Work required: According to the news report on Israel and the Ramadan worshippers, from which Palestinian town did Israeli tanks and bulldozers pull back on Thursday?

Document text:
::::::::

Israel will not limit the number of Muslim worshippers at a hotly disputed Jerusalem site during the holy month of Ramadan, Prime Minister Ariel Sharon decided Thursday, backing away from a threat to impose strict limits.

Meanwhile, Israeli tanks and bulldozers pulled back from the Palestinian town of Beit Lahiya Thursday, after tearing up roads, flattening greenhouses and knocking down dozens of houses in a devastating two-day raid, part of Israel's expanding invasion of northern Gaza.

And a report by the Israeli foreign ministry warns that Israel could face European sanctions like apartheid South Africa, unless it resolves the conflict with the Palestinians, reports CBS News Correspondent Robert Berger. The ministry's 10-year forecast said that Israel can expect international isolation, as the European Union grows more influential.

The Israeli government had said that it feared for the structural safety at the holy site.

"The prime minister accepted the clarification of the Islamic Trust and will not limit the number of worshippers," accepting police recommendations, Sharon's office said in a statement.

::::::::

Extracted material:
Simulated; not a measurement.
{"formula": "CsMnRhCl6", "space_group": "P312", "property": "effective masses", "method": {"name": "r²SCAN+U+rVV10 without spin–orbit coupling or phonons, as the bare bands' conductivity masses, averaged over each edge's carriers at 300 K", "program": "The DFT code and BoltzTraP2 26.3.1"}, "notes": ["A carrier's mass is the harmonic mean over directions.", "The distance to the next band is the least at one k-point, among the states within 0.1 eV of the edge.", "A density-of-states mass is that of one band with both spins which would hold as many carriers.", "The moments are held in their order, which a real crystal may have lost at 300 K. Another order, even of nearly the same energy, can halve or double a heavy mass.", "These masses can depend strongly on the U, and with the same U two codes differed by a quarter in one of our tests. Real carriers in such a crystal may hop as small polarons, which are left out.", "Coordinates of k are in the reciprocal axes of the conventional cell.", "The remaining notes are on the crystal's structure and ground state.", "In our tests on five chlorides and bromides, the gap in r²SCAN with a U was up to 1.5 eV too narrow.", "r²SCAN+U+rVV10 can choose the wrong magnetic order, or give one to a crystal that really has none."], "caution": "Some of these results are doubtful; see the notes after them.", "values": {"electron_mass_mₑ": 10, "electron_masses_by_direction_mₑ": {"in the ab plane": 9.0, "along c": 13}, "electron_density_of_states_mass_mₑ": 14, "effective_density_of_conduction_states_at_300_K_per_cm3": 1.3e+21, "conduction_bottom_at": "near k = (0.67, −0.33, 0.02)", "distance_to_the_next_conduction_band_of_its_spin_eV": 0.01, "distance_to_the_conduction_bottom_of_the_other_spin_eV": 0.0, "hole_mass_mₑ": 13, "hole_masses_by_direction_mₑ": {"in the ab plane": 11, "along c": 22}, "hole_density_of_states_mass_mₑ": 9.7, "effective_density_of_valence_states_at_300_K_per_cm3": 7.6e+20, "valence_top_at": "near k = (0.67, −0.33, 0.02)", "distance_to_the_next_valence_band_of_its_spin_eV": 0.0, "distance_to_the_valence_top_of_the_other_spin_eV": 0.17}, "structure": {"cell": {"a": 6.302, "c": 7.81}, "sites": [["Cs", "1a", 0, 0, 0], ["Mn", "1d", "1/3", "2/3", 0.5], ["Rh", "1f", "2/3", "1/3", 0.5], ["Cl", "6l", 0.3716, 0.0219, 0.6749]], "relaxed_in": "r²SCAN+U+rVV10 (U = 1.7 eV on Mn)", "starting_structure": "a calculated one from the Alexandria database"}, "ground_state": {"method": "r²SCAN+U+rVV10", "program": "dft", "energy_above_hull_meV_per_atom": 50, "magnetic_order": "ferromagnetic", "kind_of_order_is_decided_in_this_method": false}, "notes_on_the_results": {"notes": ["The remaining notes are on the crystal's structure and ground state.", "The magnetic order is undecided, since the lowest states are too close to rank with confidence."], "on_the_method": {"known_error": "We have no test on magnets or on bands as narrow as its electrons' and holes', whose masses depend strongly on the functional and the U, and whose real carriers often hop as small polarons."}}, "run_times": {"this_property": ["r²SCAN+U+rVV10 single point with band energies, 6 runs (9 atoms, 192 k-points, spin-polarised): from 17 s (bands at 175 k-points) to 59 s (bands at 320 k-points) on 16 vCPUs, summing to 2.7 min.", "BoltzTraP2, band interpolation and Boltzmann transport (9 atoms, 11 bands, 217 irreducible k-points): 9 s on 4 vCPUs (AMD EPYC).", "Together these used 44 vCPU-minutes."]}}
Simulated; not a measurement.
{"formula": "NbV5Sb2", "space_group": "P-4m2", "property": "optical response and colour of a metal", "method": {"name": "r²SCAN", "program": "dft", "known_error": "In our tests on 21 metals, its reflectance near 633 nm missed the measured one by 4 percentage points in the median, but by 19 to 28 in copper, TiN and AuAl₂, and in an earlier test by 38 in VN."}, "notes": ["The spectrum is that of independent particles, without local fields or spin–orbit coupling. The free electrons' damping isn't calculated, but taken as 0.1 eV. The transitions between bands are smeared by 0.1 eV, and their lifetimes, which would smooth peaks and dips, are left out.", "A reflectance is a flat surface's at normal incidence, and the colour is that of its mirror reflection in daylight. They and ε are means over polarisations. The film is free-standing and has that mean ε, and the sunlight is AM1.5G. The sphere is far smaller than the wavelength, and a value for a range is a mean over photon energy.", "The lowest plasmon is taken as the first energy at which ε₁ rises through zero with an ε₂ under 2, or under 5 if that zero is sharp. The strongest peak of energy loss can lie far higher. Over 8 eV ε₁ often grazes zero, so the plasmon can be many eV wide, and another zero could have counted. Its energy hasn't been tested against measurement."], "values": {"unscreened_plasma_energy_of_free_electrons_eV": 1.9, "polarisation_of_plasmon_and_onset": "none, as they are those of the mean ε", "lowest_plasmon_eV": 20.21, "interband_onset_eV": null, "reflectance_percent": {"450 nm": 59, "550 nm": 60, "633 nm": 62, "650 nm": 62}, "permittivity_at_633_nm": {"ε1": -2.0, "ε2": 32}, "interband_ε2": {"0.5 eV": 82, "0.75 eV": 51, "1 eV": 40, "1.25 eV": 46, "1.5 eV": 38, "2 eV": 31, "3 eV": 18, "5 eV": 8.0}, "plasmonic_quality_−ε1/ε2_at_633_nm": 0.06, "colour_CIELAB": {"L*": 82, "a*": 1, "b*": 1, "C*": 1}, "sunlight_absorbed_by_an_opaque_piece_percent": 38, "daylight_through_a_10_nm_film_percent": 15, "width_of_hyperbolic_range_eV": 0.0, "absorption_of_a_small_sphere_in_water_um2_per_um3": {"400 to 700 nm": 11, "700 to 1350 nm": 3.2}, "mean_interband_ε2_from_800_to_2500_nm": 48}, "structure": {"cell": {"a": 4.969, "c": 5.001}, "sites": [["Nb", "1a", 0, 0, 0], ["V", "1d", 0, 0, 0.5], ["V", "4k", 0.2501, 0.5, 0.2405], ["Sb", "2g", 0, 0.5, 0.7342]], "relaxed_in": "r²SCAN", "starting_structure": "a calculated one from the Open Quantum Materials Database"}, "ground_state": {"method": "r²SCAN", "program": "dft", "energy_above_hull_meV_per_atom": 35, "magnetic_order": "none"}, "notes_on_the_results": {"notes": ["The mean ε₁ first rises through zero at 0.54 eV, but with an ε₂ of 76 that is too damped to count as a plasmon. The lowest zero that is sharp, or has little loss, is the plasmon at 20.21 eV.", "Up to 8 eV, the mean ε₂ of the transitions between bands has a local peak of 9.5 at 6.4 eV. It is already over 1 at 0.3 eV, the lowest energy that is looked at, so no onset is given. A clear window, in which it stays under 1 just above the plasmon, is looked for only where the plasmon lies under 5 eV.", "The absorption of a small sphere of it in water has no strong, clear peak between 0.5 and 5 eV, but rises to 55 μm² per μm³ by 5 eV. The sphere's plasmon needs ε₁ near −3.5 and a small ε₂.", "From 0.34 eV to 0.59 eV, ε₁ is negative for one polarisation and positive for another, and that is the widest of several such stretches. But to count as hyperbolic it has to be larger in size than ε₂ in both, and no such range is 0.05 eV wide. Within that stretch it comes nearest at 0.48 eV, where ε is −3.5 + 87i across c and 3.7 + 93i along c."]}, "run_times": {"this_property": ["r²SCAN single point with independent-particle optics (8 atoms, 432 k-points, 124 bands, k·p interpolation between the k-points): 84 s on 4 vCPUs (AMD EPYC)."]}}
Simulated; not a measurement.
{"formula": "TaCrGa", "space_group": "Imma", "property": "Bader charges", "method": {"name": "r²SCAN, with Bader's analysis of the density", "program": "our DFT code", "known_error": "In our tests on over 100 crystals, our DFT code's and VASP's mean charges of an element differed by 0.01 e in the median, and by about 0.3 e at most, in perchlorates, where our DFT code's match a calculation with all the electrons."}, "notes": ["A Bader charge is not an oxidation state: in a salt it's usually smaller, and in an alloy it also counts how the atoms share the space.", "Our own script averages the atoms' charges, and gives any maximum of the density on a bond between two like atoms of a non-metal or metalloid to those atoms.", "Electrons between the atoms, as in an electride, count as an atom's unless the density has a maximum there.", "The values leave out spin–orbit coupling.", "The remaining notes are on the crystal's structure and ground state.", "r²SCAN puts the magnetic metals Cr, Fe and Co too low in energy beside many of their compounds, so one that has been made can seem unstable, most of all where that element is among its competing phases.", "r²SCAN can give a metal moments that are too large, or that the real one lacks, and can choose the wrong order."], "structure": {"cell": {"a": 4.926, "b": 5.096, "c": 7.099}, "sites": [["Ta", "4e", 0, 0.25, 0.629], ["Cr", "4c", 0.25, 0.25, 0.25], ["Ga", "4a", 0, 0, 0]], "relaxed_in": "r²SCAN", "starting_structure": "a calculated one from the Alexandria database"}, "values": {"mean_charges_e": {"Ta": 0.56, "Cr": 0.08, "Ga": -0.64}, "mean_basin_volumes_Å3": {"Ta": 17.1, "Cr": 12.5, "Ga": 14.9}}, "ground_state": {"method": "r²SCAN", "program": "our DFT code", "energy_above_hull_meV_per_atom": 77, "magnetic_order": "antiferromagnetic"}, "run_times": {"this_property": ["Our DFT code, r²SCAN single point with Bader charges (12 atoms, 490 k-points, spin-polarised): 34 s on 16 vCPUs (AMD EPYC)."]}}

::::::::

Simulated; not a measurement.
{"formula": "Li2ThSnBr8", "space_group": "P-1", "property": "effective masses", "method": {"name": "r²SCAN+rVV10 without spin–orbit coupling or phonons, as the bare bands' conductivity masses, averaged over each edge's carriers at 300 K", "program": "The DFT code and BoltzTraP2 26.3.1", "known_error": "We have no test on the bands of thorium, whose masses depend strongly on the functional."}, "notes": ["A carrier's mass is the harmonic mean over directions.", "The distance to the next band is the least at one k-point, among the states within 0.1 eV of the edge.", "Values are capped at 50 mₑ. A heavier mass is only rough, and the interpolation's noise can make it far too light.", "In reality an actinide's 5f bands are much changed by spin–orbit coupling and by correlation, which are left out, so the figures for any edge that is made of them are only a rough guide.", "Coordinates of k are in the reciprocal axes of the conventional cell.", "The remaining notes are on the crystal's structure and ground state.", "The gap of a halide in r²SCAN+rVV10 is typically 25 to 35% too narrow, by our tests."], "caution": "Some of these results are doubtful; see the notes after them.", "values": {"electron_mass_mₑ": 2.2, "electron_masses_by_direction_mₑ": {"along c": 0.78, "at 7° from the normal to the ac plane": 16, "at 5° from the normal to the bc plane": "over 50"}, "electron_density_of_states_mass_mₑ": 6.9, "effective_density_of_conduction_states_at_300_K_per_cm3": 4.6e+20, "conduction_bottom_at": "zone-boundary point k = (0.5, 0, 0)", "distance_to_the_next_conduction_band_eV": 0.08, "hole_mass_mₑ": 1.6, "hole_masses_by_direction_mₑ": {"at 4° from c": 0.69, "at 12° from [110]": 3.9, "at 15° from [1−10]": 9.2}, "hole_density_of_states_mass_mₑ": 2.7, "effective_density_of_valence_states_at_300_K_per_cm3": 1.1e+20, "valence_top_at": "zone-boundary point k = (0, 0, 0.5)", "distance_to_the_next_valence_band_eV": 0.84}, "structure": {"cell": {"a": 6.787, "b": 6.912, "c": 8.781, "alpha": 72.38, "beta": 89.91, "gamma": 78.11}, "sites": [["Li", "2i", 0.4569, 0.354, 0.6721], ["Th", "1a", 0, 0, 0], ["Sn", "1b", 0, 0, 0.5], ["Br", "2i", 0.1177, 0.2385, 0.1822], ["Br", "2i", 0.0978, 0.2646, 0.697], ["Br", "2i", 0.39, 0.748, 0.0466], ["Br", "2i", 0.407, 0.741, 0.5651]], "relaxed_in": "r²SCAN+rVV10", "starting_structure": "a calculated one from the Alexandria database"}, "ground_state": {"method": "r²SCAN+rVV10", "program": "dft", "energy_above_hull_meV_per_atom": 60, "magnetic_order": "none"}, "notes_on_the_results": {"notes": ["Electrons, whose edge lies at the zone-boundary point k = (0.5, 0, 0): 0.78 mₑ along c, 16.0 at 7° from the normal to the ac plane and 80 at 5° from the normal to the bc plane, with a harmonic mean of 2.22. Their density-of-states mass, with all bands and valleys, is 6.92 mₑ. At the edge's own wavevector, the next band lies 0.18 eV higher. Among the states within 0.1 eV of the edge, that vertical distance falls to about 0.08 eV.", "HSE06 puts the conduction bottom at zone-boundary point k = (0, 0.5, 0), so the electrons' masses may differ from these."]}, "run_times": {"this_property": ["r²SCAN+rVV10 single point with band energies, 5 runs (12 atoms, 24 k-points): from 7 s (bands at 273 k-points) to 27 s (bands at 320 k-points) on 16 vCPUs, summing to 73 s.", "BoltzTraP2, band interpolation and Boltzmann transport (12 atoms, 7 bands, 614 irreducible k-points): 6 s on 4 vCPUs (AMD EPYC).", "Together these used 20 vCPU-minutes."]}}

::::::::

Task response: Beit Lahiya